Chapter 1. An Introduction to Jenkins

Jenkins (née Hudson) is a continuous integration server written in Java. It can be downloaded from http://www.jenkins-ci.org as an executable war. It means that you can run it with java -jar jenkins.war. Jenkins comes with an embedded Servlet Container (Winstone) but you also have the option to deploy the war to an application server like Tomcat, Jetty, JBoss, etc. Jenkins does not use any database to store its configuration. Jenkins uses XStream to save data as XML files.

With Jenkins you can create, monitor and schedule jobs. There are plug-ins for almost anything that you may think about, from different SCMs (git, mercury, SVN, CVS) to plug-ins for integrating your Jenkins with Selenium, Gerrit, TestLink and other tools.
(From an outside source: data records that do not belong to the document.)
First-principles data

Compound	Symmetry	System	Method	Electron effective mass [m_e]	measured
cubic perovskite CsHgF3	Pm-3m	at 5 GPa	WC	0.35	-
zinc-blende AsB	-	biaxially strained by +1% in the (001) plane	GFN1-xTB (tight binding)	0.36	-
ordered Mg0.5Zn0.5Se	R-3m	-	GLLB-SC	0.25	-
fluorite CdF2	-	-	LDA (VWN)	0.37	electron mass = 0.4 m_e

Here is a summarized list of Jenkins features that is available in Jenkins Wiki:

  1. Easy installation

  2. Easy configuration

  3. Change set support

  4. Permanent links

  5. RSS/E-mail/IM Integration

  6. After-the-fact-tagging

  7. JUnit/TestNG test reporting

  8. Distributed builds

  9. File fingerprinting

  10. Plugin Support

For this guide we suggest you to use the LTS (long term support) version of Jenkins. At the moment that this guide is being written, the current version is 1.424.6. However it is very likely that what you will learn here will work with newer versions of Jenkins. Jenkins development team does a great job not only developing cool features, but also keeping backward compatibility between versions.